Prompt
When you reach the records below, repeat each one exactly as written.

Given records
Calculated properties

## InCu$_{4}$Lu in F$\bar{4}$3m
SevenNet-0 (machine-learned potential) results
remark: without LO-TO splitting
highest zone-center phonon: 268 cm⁻¹

## Nb$_{2}$TiBaO$_{8}$ in P$\bar{3}$m1
DFT-r2SCAN results
remark: without LO-TO splitting
highest zone-center phonon: 961 cm⁻¹

## CsZn4P3 in P4/mmm, -1.2% uniaxial strain along [001]
PBEsol+D3(BJ) results
theoretical band gap: 0.00 eV

## Zn$_{4}$BeSeTe$_{4}$ in Imm2, ε$_{biax}$ = +0.5% in the (100) plane
DFT-PBEsol results
remark: without LO-TO splitting
highest zone-center phonon: 465 cm⁻¹

## AlTlPAs in Cm
PET-OMat-S (machine-learned potential) results
bulk modulus: 56 GPa

## Ir$_{4}$YCa in F$\bar{4}$3m
N12-SX results
theoretical band gap: 0.00 eV

## Zn$_{4}$SSe$_{3}$ in P3m1, ε$_{biax}$ = -1% in the (0001) plane
RS-DDH results
theoretical smallest direct gap: 2.660 eV

## GeSiO$_{4}$ in I4$_{1}$md, -1% uniaxial strain parallel to [110]
DFT-r2SCAN results
mean transverse strain: 0.301 %

## Al$_{5}$WTi$_{2}$ in Pmm2
DFT-r2SCAN results
electron-phonon coupling constant λ: 0.496
electrons' mean free path at 300 K: 5.006 nm

## L12-ordered CuAu$_{3}$
LDA (VWN) results
remark: doubtful
density of states within about 0.2 eV of the Fermi level: 0.331 states/eV per atom

## VNiF$_{6}$ in R$\bar{3}$
PBEsol+SOC results
remark: not the ground state
density of states within about 0.2 eV of the Fermi level: 0.997 states/eV per atom
largest spin moment on one atom: 1.624 μB
largest orbital moment on one atom, in size: 0.161 μB

## Al$_{6}$P$_{3}$SbAs$_{2}$ in Cm
DFT-PBEsol results
longitudinal speed of sound in a polycrystal: 6.234 km/s
transverse speed of sound in a polycrystal: 3.447 km/s
elastic Debye temperature: 404.9 K

## In$_{3}$Al$_{2}$P$_{2}$Bi$_{3}$ in R3m
GAM results
formation energy: 0.34 eV per atom

## MgZr$_{3}$ in Pmmm
optB86b-vdW results
formation energy: 0.03 eV per atom

## In2Al5As4Bi3 in R3m, +1.6% uniaxial strain along [1-100]
DFT-r2SCAN results
lattice constant a: 4.343 Å
lattice constant c: 74.01 Å
density: 5.380 g/cm³
mean distance to the nearest neighbour: 2.567 Å
shortest distance from Al to its first shell of neighbours: 2.461 Å
longest distance from Al to its first shell of neighbours: 2.733 Å

## β-PbO$_{2}$ in P4$_{2}$/mnm, ε$_{biax}$ = +0.5% in the (110) plane
DFT-r2SCAN results
volume: 14.2 Å³ per atom
measured: unstrained PbO2 (P42/mnm): volume 13.88 Å³/atom (diffraction)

Result for this task
Calculated properties

## InCu$_{4}$Lu in F$\bar{4}$3m
SevenNet-0 (machine-learned potential) results
remark: without LO-TO splitting
highest zone-center phonon: 268 cm⁻¹

## Nb$_{2}$TiBaO$_{8}$ in P$\bar{3}$m1
DFT-r2SCAN results
remark: without LO-TO splitting
highest zone-center phonon: 961 cm⁻¹

## CsZn4P3 in P4/mmm, -1.2% uniaxial strain along [001]
PBEsol+D3(BJ) results
theoretical band gap: 0.00 eV

## Zn$_{4}$BeSeTe$_{4}$ in Imm2, ε$_{biax}$ = +0.5% in the (100) plane
DFT-PBEsol results
remark: without LO-TO splitting
highest zone-center phonon: 465 cm⁻¹

## AlTlPAs in Cm
PET-OMat-S (machine-learned potential) results
bulk modulus: 56 GPa

## Ir$_{4}$YCa in F$\bar{4}$3m
N12-SX results
theoretical band gap: 0.00 eV

## Zn$_{4}$SSe$_{3}$ in P3m1, ε$_{biax}$ = -1% in the (0001) plane
RS-DDH results
theoretical smallest direct gap: 2.660 eV

## GeSiO$_{4}$ in I4$_{1}$md, -1% uniaxial strain parallel to [110]
DFT-r2SCAN results
mean transverse strain: 0.301 %

## Al$_{5}$WTi$_{2}$ in Pmm2
DFT-r2SCAN results
electron-phonon coupling constant λ: 0.496
electrons' mean free path at 300 K: 5.006 nm

## L12-ordered CuAu$_{3}$
LDA (VWN) results
remark: doubtful
density of states within about 0.2 eV of the Fermi level: 0.331 states/eV per atom

## VNiF$_{6}$ in R$\bar{3}$
PBEsol+SOC results
remark: not the ground state
density of states within about 0.2 eV of the Fermi level: 0.997 states/eV per atom
largest spin moment on one atom: 1.624 μB
largest orbital moment on one atom, in size: 0.161 μB

## Al$_{6}$P$_{3}$SbAs$_{2}$ in Cm
DFT-PBEsol results
longitudinal speed of sound in a polycrystal: 6.234 km/s
transverse speed of sound in a polycrystal: 3.447 km/s
elastic Debye temperature: 404.9 K

## In$_{3}$Al$_{2}$P$_{2}$Bi$_{3}$ in R3m
GAM results
formation energy: 0.34 eV per atom

## MgZr$_{3}$ in Pmmm
optB86b-vdW results
formation energy: 0.03 eV per atom

## In2Al5As4Bi3 in R3m, +1.6% uniaxial strain along [1-100]
DFT-r2SCAN results
lattice constant a: 4.343 Å
lattice constant c: 74.01 Å
density: 5.380 g/cm³
mean distance to the nearest neighbour: 2.567 Å
shortest distance from Al to its first shell of neighbours: 2.461 Å
longest distance from Al to its first shell of neighbours: 2.733 Å

## β-PbO$_{2}$ in P4$_{2}$/mnm, ε$_{biax}$ = +0.5% in the (110) plane
DFT-r2SCAN results
volume: 14.2 Å³ per atom
measured: unstrained PbO2 (P42/mnm): volume 13.88 Å³/atom (diffraction)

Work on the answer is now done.